Tuesday, January 28, 2025

Don't talk to kids

 Don’t Talk to Kids

 

Don’t talk to kids as if they were children.   They don’t like it and you will be thought to be lacking in respect in their minds.  Children are quite remarkable in so many ways.   One is that they are hardwired with a BS meter.   They know when a person is pandering to them.  This meter begins to lose its effectiveness as we age.

The trick to speaking with kids is to speak to them as you would to an adult.   Of course, you need to filter for content, but you also need to be as truthful as possible.

Students in the lowest reading group know they are in the lowest reading group regardless of what we name that group.  So just call the group by the name of the book they are reading or the skill set on which they are working.

Avoid using language that isn’t true.   If a loved one is dying and the chances of recovery are slim, make sure the child knows that the person is very sick and might not get well.  If the religious belief system offers the hope of a heaven, then you can say the person might be going to heaven soon.

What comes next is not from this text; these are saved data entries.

First-principles data

Calculations on dissociative electron attachment to gas-phase ReO3(NH2) yielding O⁻ and ReO2(NH2) with r²SCAN-D4//ωB97X-D3(BJ) (remark: not checked against measurements) yield a thermochemical threshold energy at 0 K of 4.78 eV. Calculations on the gas-phase electron-impact dissociative ionization e + SiH2FI → SiHFI⁺ + H + 2e with B2GP-PLYP-D3(BJ)//ωB97X-D3(BJ) (remark: not checked against measurements) yield a thermochemical threshold energy at 0 K of 11.46 eV. Calculations on the gas-phase dissociative ionization e⁻ + ZnEt2(thf) → ZnEt2⁺ + THF + 2 e⁻ (thf: tetrahydrofuran) with B2GP-PLYP-D3(BJ)//ωB97X-D3(BJ) (remark: not checked against measurements) yield a thermochemical threshold energy at 0 K of 8.44 eV. With CCSD(T)//ωB97X-D3(BJ), we obtain for the gas-phase electron-impact dissociative ionization e + VOF → VF⁺ + O + 2e (remark: not checked against measurements; some of this molecule's thresholds have a large triples correction) a thermochemical threshold energy at 0 K of 14.04 eV. With PBE0-D3(BJ)//ωB97X-D3(BJ), we obtain for the gas-phase dissociative ionization e⁻ + ZnCl(OiPr) → ZnCl⁺ + OiPr + 2 e⁻ (remark: not checked against measurements) a thermochemical threshold energy at 0 K of 12.38 eV. With ωB97M-V//ωB97X-D3(BJ), we obtain for the gas-phase dissociative electron attachment e⁻ + TaMeCl4 → TaCl4 + CH3⁻ (remark: not checked against measurements) a thermochemical threshold energy at 0 K of 2.23 eV. Calculations on dissociative electron attachment to gas-phase CCl2Br yielding Br⁻ and CCl2 with PBE0-D3(BJ)//ωB97X-D3(BJ) (remark: not checked against measurements) yield a thermochemical threshold energy at 0 K of -0.80 eV. With B2GP-PLYP-D3(BJ)//ωB97X-D3(BJ), we obtain for the gas-phase dissociative electron attachment e⁻ + CoCp → Co + Cp⁻ (remark: not checked against measurements) a thermochemical threshold energy at 0 K of 1.15 eV. With ωB97M-V//ωB97X-D3(BJ), we obtain for the gas-phase dissociative ionization e⁻ + HfMeCl2 → HfCl2 + CH3⁺ + 2 e⁻ (remark: not checked against measurements) a thermochemical threshold energy at 0 K of 12.77 eV. Calculations on the gas-phase dissociative ionization e⁻ + SnMe2F → SnMeF⁺ + CH3 + 2 e⁻ with ωB97M-V//ωB97X-D3(BJ) (remark: not checked against measurements) yield a thermochemical threshold energy at 0 K of 9.99 eV. With B2GP-PLYP-D3(BJ)//ωB97X-D3(BJ), we obtain for the gas-phase dissociative ionization e⁻ + MoCpF → MoF⁺ + Cp + 2 e⁻ (remark: not checked against measurements) a thermochemical threshold energy at 0 K of 12.18 eV. With ωB97M-V//ωB97X-D3(BJ), we obtain for the gas-phase dissociative ionization e⁻ + MoPhF5 → MoPhF4⁺ (rearranged) + F + 2 e⁻ (remark: not checked against measurements; a ground state's spin is unsure) a thermochemical threshold energy at 0 K of 11.46 eV. With r²SCAN-D4//ωB97X-D3(BJ), we obtain for the gas-phase ion-pair formation e⁻ + Al(iPr)Cl → Al(iPr)⁺ + Cl⁻ + e⁻ (remark: not checked against measurements) a thermochemical threshold energy at 0 K of 7.44 eV. With PBE0-D3(BJ)//ωB97X-D3(BJ), we obtain for the gas-phase dissociative electron attachment e⁻ + TaCl4(OSiMe3) → TaCl4 + OSiMe3⁻ (remark: not checked against measurements) a thermochemical threshold energy at 0 K of 2.09 eV. With ωB97M-V//ωB97X-D3(BJ), we obtain for the gas-phase DI process e⁻ + TaCl(OH) → 2e⁻ + TaCl⁺ + OH (remark: not checked against measurements; a ground state's spin is unsure) a thermochemical threshold energy at 0 K of 13.03 eV. Calculations on the gas-phase ion-pair formation e⁻ + TiCl4(OMe2) → TiCl3(OMe2)⁺ + Cl⁻ + e⁻ with PBE0-D3(BJ)//ωB97X-D3(BJ) (remark: not checked against measurements) yield a thermochemical threshold energy at 0 K of 6.73 eV. Calculations on the gas-phase dissociative ionization e⁻ + MgF(OH) → Mg(OH)⁺ + F + 2 e⁻ with B2GP-PLYP-D3(BJ)//ωB97X-D3(BJ) (remark: not checked against measurements) yield a thermochemical threshold energy at 0 K of 13.44 eV. Calculations on the gas-phase ion-pair formation e⁻ + AsH(NHMe)2 → As(NHMe)2⁺ + H⁻ + e⁻ with r²SCAN-D4//ωB97X-D3(BJ) (remark: not checked against measurements) yield a thermochemical threshold energy at 0 K of 8.02 eV. With r²SCAN-D4//ωB97X-D3(BJ), we obtain for the gas-phase dissociative electron attachment e⁻ + n-C4H10 → CH3CHCH2CH3 + H⁻ (parent molecule: butane) (remark: not checked against measurements) a thermochemical threshold energy at 0 K of 3.22 eV. Calculations on the gas-phase dissociative electron attachment e⁻ + Ni(OH)(Me-amd) → Ni(Me-amd) + OH⁻ (Me-amd: N,N'-dimethylacetamidinato) with B2GP-PLYP-D3(BJ)//ωB97X-D3(BJ) (remark: not checked against measurements) yield a thermochemical threshold energy at 0 K of 1.69 eV. Calculations on the gas-phase dissociative electron attachment e⁻ + NiF(dmamp) → Ni(dmamp) + F⁻ (dmamp: 1-dimethylamino-2-methyl-2-propoxo) with B2GP-PLYP-D3(BJ)//ωB97X-D3(BJ) (remark: not checked against measurements; spin-contaminated; an electronic state is unsure) yield a thermochemical threshold energy at 0 K of 2.60 eV. With PBE0-D3(BJ)//ωB97X-D3(BJ), we obtain for the gas-phase electron-impact dissociative ionization e + C2F5CN → CF3CFCN⁺ + F + 2e (parent molecule: pentafluoropropionitrile) a thermochemical threshold energy at 0 K of 14.63 eV. With B2GP-PLYP-D3(BJ)//ωB97X-D3(BJ), we obtain for the dissociative (e,2e) reaction of gas-phase CHF2OCH3 leading to neutral CH3OCF2 and the H⁺ ion (parent molecule: difluoromethyl methyl ether) (remark: this method's mean absolute error is over its lab check's limit) a thermochemical threshold energy at 0 K of 17.88 eV. With B2GP-PLYP-D3(BJ)//ωB97X-D3(BJ), we obtain for dissociative attachment (e + SeH → Se⁻ + H, gas phase) (remark: not checked against measurements) a thermochemical threshold energy at 0 K of 1.18 eV. With CCSD(T)//ωB97X-D3(BJ), we obtain for the gas-phase dissociative electron attachment e⁻ + tBuCHO → (CH3)3CCO⁻ + H (parent molecule: 2,2-dimethylpropanal) (remark: not checked against measurements) a thermochemical threshold energy at 0 K of 3.27 eV. Calculations on e + BaS → Ba+ + S- + e (ion-pair production, gas phase) with ωB97M-V//ωB97X-D3(BJ) (remark: not checked against measurements) yield a thermochemical threshold energy at 0 K of 7.42 eV. With PBE0-D3(BJ)//ωB97X-D3(BJ), we obtain for the gas-phase dissociative ionization e⁻ + ZnMe2(PMe3) → ZnMe2 + PMe3⁺ + 2 e⁻ (remark: not checked against measurements) a thermochemical threshold energy at 0 K of 7.92 eV. With ωB97M-V//ωB97X-D3(BJ), we obtain for the gas-phase dissociative electron attachment e⁻ + Ti(C5Me5)(OMe) → Ti(C5Me5) + OCH3⁻ (remark: not checked against measurements; a ground state's spin is unsure) a thermochemical threshold energy at 0 K of 3.52 eV. Calculations on the Ga(NH2)2⁻ + NH2 channel of dissociative attachment to Ga(NH2)3 in the gas phase with r²SCAN-D4//ωB97X-D3(BJ) (remark: not checked against measurements) yield a thermochemical threshold energy at 0 K of 2.21 eV. Calculations on the gas-phase dissociative electron attachment e⁻ + GeHMe2 → GeHMe⁻ + CH3 with B2GP-PLYP-D3(BJ)//ωB97X-D3(BJ) (remark: not checked against measurements) yield a thermochemical threshold energy at 0 K of 1.39 eV. Calculations on the gas-phase ion-pair formation e⁻ + SnCl2(NH2)2 → SnCl2(NH2)⁺ + NH2⁻ + e⁻ with ωB97M-V//ωB97X-D3(BJ) (remark: not checked against measurements) yield a thermochemical threshold energy at 0 K of 10.37 eV. With B2GP-PLYP-D3(BJ)//ωB97X-D3(BJ), we obtain for the SnCl(OH)2⁻ + OH channel of dissociative attachment to SnCl(OH)3 in the gas phase (remark: not checked against measurements) a thermochemical threshold energy at 0 K of 0.19 eV.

Computed values

compound	case	method	remark	result
hydroxylated α-Al2O3(0001) (15.3 bridging OH per nm²) with adsorbed BCl2	undissociated, 0.73 molecules/nm²	rev-vdW-DF2//r2SCAN+rVV10	not checked against measurements	adsorption energy (negative if bound) -1.64 eV
gas-phase dissociation Hf(NH2)(NMe2)3 → Hf(NH2)(NMe2)2 + NMe2	-	r2SCAN-D4//ωB97X-D3(BJ)	not checked against measurements	bond strength (BDE, 0 K) 3.80 eV
bare C54-TiSi2(001)	Ru atom (bonded to 4 O, and to Si of the surface) of intact adsorbed RuO4, coverage 0.64 per nm²	r2SCAN ΔSCF on r2SCAN+rVV10 geometries	its lab check passed, but had no case like this; the thin slab distorts; the surface is metastable, as it has a lower form; partly dissociated, with a bond stretched by over 18%; its calibration, in a metal, may not carry over; at best metastable, as a reacted form is lower; a bond of the surface opens; less sure for a transition metal in a compound	Ru 3d5/2 core-electron binding energy (CEBE) from EF on a scale anchored to one measured line 279.80 eV
beta-Bi2Rh	crystal structure from r²SCAN, cell edges a, b, c in order of increasing length	r2SCAN + Boltzmann transport with a constant mean free path	this method missed its lab check; without dispersion, so weakly bound layers or chains may lie too far apart; the bands' parts of the mean Hall coefficient nearly cancel, so unequal scattering could change even its sign	apparent carrier concentration from the magnitude of the mean Hall coefficient at 295 K 0.661 ×10²² cm⁻³; 295 K Hall mobility per nm of MFP 1.25 cm2/V·s
a-InGaZnO4 (cooling rate 270 K/ps)	O atom (bonded to 4 Zn at 1.91 to 2.08 Å), pristine structure from quench run 2	r²SCAN	such values missed their lab check; a learned potential made the glass	electric quadrupole coupling constant C_Q of the O-17 nucleus 2.89 MHz; quadrupolar asymmetry parameter ηQ 0.47
isolated Br⁰–Kr⁰ atom pair	lowest state found, a positive value means Kr is the positive end of the dipole	scalar-relativistic r2SCAN	-	dipole moment at a separation of 2.2 Å 2.12 D; dipole moment at a separation of 2.4 Å 2.00 D; dipole moment at a separation of 2.6 Å 1.74 D; dipole moment at a separation of 2.8 Å 1.43 D; dipole moment at a separation of 3 Å 1.10 D
baddeleyite-type HfO2	point defect As(O), 3-fold Hf-coordinated O site, mean distance 2.08 Å, total magnetic moment 0 μB for q = +7 and 1 μB for q = +6	HISS	it has rearranged away from the named sites; one charge is never the lowest (negative U); an unsure charge correction; one vibration describes it poorly; such values missed their lab check	Huang–Rhys S of the final charge state +7 after a vertical transition at the geometry of charge state +6 75; effective vibrational energy ħΩ of the charge +7 state along the +7/+6 configuration coordinate 31 meV; Huang–Rhys S of the final charge state +6 after a vertical transition at the geometry of charge state +7 89; effective vibrational energy ħΩ of the charge +6 state along the +7/+6 configuration coordinate 26 meV
AlH2(N,N′-dimethylacetamidinato) adsorbate on Al/Ni-terminated NiAl(110)	Me-amd: N,N'-dimethylacetamidinate	r2SCAN+rVV10//rev-vdW-DF2	the same calculation in rev-vdW-DF2 missed its lab check	adsorption energy E_ads (negative = bound) -2.62 eV; ΔEf [Al(s), CH4(g), NH3(g), H2(g) reference] 2.14 eV
elementary step Mo(NH3)(CO)* → Mo(CO)* + NH3* on the Mo/N termination of β-Mo2N(001)	-	optB88-vdW//rev-vdW-DF2	this method puts whole depositions too far uphill; the program warned about an electronic state	energy change of the surface reaction, each species adsorbed on its own 0.16 eV
zinc-blende GaAs	point defect Sn(Ga)	DD-RSH-CAM	this method missed its lab check	highest stable charge q 1 e; minimum stable charge q_min 0.00 e
wurtzite-phase ZnO(0001) ALD starting surface with 5.6 bridging hydroxyls (OH) per nm²	reaction O-H* + Hf(NMe2)4 → O-Hf(NMe2)3* + HNMe2 (first ligand exchange), lateral cell area of 1.08 nm²	r2SCAN+rVV10	not checked against measurements; the polar slab has an unscreened field	energy of adsorption before reaction, with negative values for bound states -2.93 eV; reaction energy ΔE, separated reactants → separated products -3.06 eV; E(adsorbed products) − E(separated reactants), before desorption -3.46 eV; E_des of the gaseous product 0.41 eV
one P adatom on pristine θ-TaN(0001) with Ta termination	-	r2SCAN+rVV10	this method missed its lab check on barriers; the slab's magnetism may be an artefact	lowest hopping diffusion barrier 0.639 eV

If a child asks the reason for a specific rule, give them the real reason not a made up one.   For example, our school has a rule that from middle school onward, boys may not wear sweatpants or other athletic wear to school.  When asked, we don’t soft peddle the reason.   Adolescent boys have involuntary erections that are plainly visible in soft pants and not so much in jeans or other fly front pants.   Boys might be initially embarrassed by the reason but they get it and appreciate the honesty.

Unlike adults, kids can take the truth and don’t appreciate cover up.  As we grow older, we hide from the truth.  We will tell another adult something is very attractive even when the little voice in our head says otherwise.   On the other hand, a child will flat out say “I don’t like that”.  

It is also true that children are not ready for some content.  It is perfectly ok to say, I can’t explain that now or I will tell you more when you are older.  Will some kids tell you they are ready now- definitely.  But it’s also ok to taking the responsibility of the adult and say you are the adult and you disagree.

I was babysitting a child and we were picking a movie to watch.  He selected one for “mature adults only”.  I told him, no his mom had rules and I would obey those rules.  He asked if the issue was sex.   I said probably.  Then he told me I didn’t need to worry because he knew all there was to know about sex.   He was 12 at the time, I didn’t know whether to be sad for him or really worried.